Understanding of Feature Representation in Convolutional Neural Networks and Vision Transformer
- Hiroaki Minoura, Tsubasa Hirakawa, Takayoshi Yamashita, Hironobu Fujiyoshi
- International Conference on Computer Vision Theory and Applications, 2023
Download: PDF (English)
Understanding a feature representation (e.g., object shape and texture) of an image is an important clue for image classification tasks using deep learning models, it is important to us humans. Transformer-based architectures such as Vision Transformer (ViT) have outperformed higher accuracy than Convolutional Neural Networks (CNNs) on such tasks. To capture a feature representation, ViT tends to focus on the object shape more than the classic CNNs as shown in prior work. Subsequently, the derivative methods based on selfattention and those not based on self-attention have also been proposed. In this paper, we investigate the feature representations captured by the derivative methods of ViT in an image classification task.
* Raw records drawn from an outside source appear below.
First-principles data

| Compound | Case | Theory | Remark | Energy of molecular adsorption, with negative values meaning bound [eV] |
|---|---|---|---|---|
| a-Si3N4 with 4.3 NH2/nm² and 4.3 NH/nm² | tetrakis(tert-butoxo)hafnium adsorbed on a full inhibitor layer of acetic acid (bound by AcOH + NH2* → C2H3O2* + NH3; 4.3 per nm²), in-plane cell area 1.16 nm² | HSE06-D3(BJ)//r2SCAN+rVV10 | not checked against measurements; crowded by its periodic images; one patch of a glass that a learned potential made; the slab has a lower form | -0.95 |
| bare Ru(0001) slab | RuO4 adsorbed on a full inhibitor layer of N,N-dimethylaniline (bound by PhNMe2 → C8H10N* + ½ H2; 1.9 per nm²), less one molecule per cell,, in-plane cell area 1.57 nm² | rev-vdW-DF2//r2SCAN+rVV10 | not checked against measurements | -4.16 |
| amorphous SiO2 with 4.1 OH per nm² | methoxo(methyl)bis(methylcyclopentadienyl)hafnium adsorbed on a full inhibitor layer of (dimethylamino)trimethylsilane (bound by SiMe3(NMe2) + H* → SiC3H9* + C2H7N; 2.8 per nm²), 1.45 nm² cell | r2SCAN+rVV10 | not checked against measurements; one patch of a glass that a learned potential made; the slab has a lower form | -0.70 |
| amorphous HfO2 with 6.7 OH per nm² | tetrakis(dimethylamido)hafnium adsorbed on a full inhibitor layer of pyrrole (bound by pyrrole + OH* → C4H4N* + H2O; 3.3 per nm²), 1.19 nm² cell | ωB97M-V//r2SCAN+rVV10 | not checked against measurements; one patch of a glass that a learned potential made | -1.13 |
| bare W(110) slab | HfI4 adsorbed on a full inhibitor layer of aniline (bound by aniline → C6H6N* + ½ H2; 2.0 per nm²), less one molecule per cell,, in-plane cell area 1.48 nm² | r2SCAN+rVV10 | not checked against measurements | -4.62 |
| amorphous Al2O3 with 7.2×10¹⁴ OH/cm² | Mo(CO)6 adsorbed on a full inhibitor layer of CF3COOH (bound by CF3COOH + OH* → C2O2F3* + H2O; 3.6 per nm²), in-plane cell area 1.11 nm² | HSE06-D3(BJ)//r2SCAN+rVV10 | not checked against measurements; one patch of a glass that a learned potential made; the slab has a lower form | -0.54 |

DFT results

PBEsol run on Ag2Sn(100) in I4/mmm, slab thickness = 5.5 Å finished: density of states within about 0.2 eV of the Fermi level = 0.308 states/eV per atom
PBEsol run on TlInSe, (100) slab, ~11 Å thick, indexed on the ordered crystal's axes, outermost Tl replaced by Cs finished: electron affinity = 1.93 eV
WC run on TiTa2V3C3 in P3m1, Mn substituting for V (site 1 of 3), 1 in 12 (remark: doubtful: it includes the strain energy of another functional's geometry) finished: substitution energy = 0.64 eV
HSEsol run on AlB2-type YB2 in P6/mmm, Sb substituting for Y, 1 in 18 finished: density of states within about 0.4 eV of the Fermi level = 0.216 states/eV per atom
r2SCAN+SOC run on La2AgCu(110) in P4/mmm, slab thickness = 10.5 Å finished: surface energy = 0.82 J/m2
PBEsol+DMFT run on Co3Pt4Ni2, (100) slab, ~8 Å thick, indexed on the ordered crystal's axes, outermost Pt replaced by Al finished: largest lasting moment of a d shell in the paramagnet = 1.702 μB, largest instantaneous moment of a d shell = 1.924 μB
HSE06 run on VB3(001) in C2/m, slab thickness = 11.0 Å (remark: doubtful: it includes the strain energy of another functional's geometry) finished: surface energy = 3.96 J/m2
HSE06 run on Ba2Au5Ge3 in P-4m2, neutral Au vacancy (site 2 of 4), 30-atom cell finished: density of states within about 0.4 eV of the Fermi level = 0.287 states/eV per atom
TM run on ZrVN2 in I41/amd, Co substituting for V, 1 in 8 (remark: not the ground state) finished: density of states within about 0.4 eV of the Fermi level = 0.549 states/eV per atom, spin polarisation near the Fermi level = 45.39 %, net spin moment of the cell = 14.94 μB, largest spin moment on one atom = 2.087 μB
PBEsol run on A15 Nb3Al in Pm-3n, Zn substitutional on Nb, 1/24 substitution finished: density of states within about 0.4 eV of the Fermi level = 1.049 states/eV per atom
HSE06 run on MgHgZnTe3(010) in Cm, slab thickness = 4.5 Å finished: surface energy = 0.19 J/m2
MACE-MPA-0 (machine-learned potential) run on ErH3O3 in P63/m (remark: not the ground state) finished: volume = 8.4 Å³/atom; vs experimental value: volume 8.50 Å³/atom (diffraction)
HSE06 run on TlGaSe2(100) in I4/mcm, slab thickness = 11.9 Å finished: ionization energy = 6.23 eV
PBEsol+DMFT run on MgTiIrPt in I-4m2, (100) surface, 4.1 Å film finished: largest lasting moment of a d shell in the paramagnet = 0.103 μB, largest instantaneous moment of a d shell = 1.558 μB, mass enhancement of the quasiparticles = 1.070
TM run on NbVMo8Si6 in C2, neutral missing Si atom (next to 8 Mo and 2 Si), 32-atom simulation cell, with respect to the elemental phases (remark: doubtful: it includes the strain energy of another functional's geometry) finished: defect formation energy = 2.92 eV
LDA run on Zr2ZnSi in Amm2 finished: density of states within about 0.2 eV of the Fermi level = 0.635 states/eV per atom, mean Fermi velocity = 3.667 10⁵ m/s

DFT results

- 2H-CuInO2 (space group P63/mmc): PET-OMAD-S+D3(BJ) (machine-learned potential) volume per atom 13.4 A^3/atom; vs experimental value: CuInO2 (R-3m): volume 13.60 Å³/atom (diffraction)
Calculated properties

When In incorporated on the Sb sublattice in famatinite Cu3SbS4 in I-42m (1 in 4) is calculated with BEEF-vdW, the electronic density of states near the Fermi level (within about 0.4 eV) is 0.486 states/eV per atom.
When the Ag3Pd5(110) surface in Fmmm (11.4 Å film) is calculated with r²SCAN+SOC (remark: doubtful: it includes the strain energy of another functional's geometry), the surface energy per unit area is 1.28 J/m².
We ran HSE06 on the neutral S vacancy (site 1 of 2) in α-Cu2BaS2 (40-atom cell) and found that its computed maximum gap around the Fermi energy is 2.162 eV and its computed energy gap between occupied and unoccupied states is 2.162 eV. Experiment gives undoped Cu2BaS2 (α, Pnma) a band gap of 2.3 eV.
When a (110) film of Y2NiZn (about 10 Å thick, with Lu for the outermost Y) is calculated with BEEF-vdW, the E_vac − E_F is 3.55 eV.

DFT results

| crystal | symmetry | functional | magnetic moment [μB per atom] |
|---|---|---|---|
| Ba3Cu2RuO9 | P-3m1 | r2SCAN meta-GGA | 0.12 |
| Ti4VMn5 | P4/mmm | r2SCAN meta-GGA | 0.38 |
| V5WRu4 | P4/mmm | r2SCAN meta-GGA | 0.24 |
| Pb2Cu2Cl7 | C2/m | r2SCAN+rVV10 | 0.09 |
| TlFeBr4 | I41/amd | r2SCAN+U+rVV10 | 0.00 |
| Mn4Co8Ga3Ge | R-3m | r2SCAN meta-GGA | 1.13 |
| VRhPd | I4mm | r2SCAN meta-GGA | 0.00 |
| β-LaNi5H7 | - | r2SCAN meta-GGA | 0.00 |
| BiCoFeO5 | Pbam | r2SCAN+U | 0.00 |
| Ag2Cu2Cl5 | P21/m | r2SCAN+rVV10 | 0.00 |
| Ga2PaCl8 | C2/m | r2SCAN+rVV10 | 0.09 |
| Rh3Pt5 | I-4m2 | r2SCAN meta-GGA | 0.43 |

Y2ScZr3N6 (C2/m), neutral N interstitial, 36-atom cell / r²SCAN / largest shift of a host atom 0.593 Å
InCu6O8Cl (Fm-3m), neutral In self-interstitial (In_i), 32 atoms/cell / r²SCAN / largest shift of a host atom 2.034 Å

N on O's site in amorphous InGaZnO4 of low density (5.53 g/cm³), at an O site originally bonded to Ga at 1.87 Å, In at 2.11 Å, In at 2.24 Å, In at 2.42 Å by DD-PBE0 (remark: a learned potential made the glass; not checked against measurements, and a related check on crystals missed; a single hole may be bound too weakly; one site in one model; includes a lasting rearrangement of the glass) -> (+/0) CTL below the CBM 0.68 eV, (+/0) CTL above the VBM 2.84 eV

Specifically, we investigate the following using a publicly available ImageNet pre-trained model, i ) a feature representation of either an object’s shape or texture using the derivative methods with the SIN dataset, ii ) a classification without relying on object texture using the edge image made by the edge detection network, and iii ) the robustness of a different feature representation with a common perturbation and corrupted image. Our results indicate that the network which focused more on shapes had an effect captured feature representations more accurately in almost all the experiments.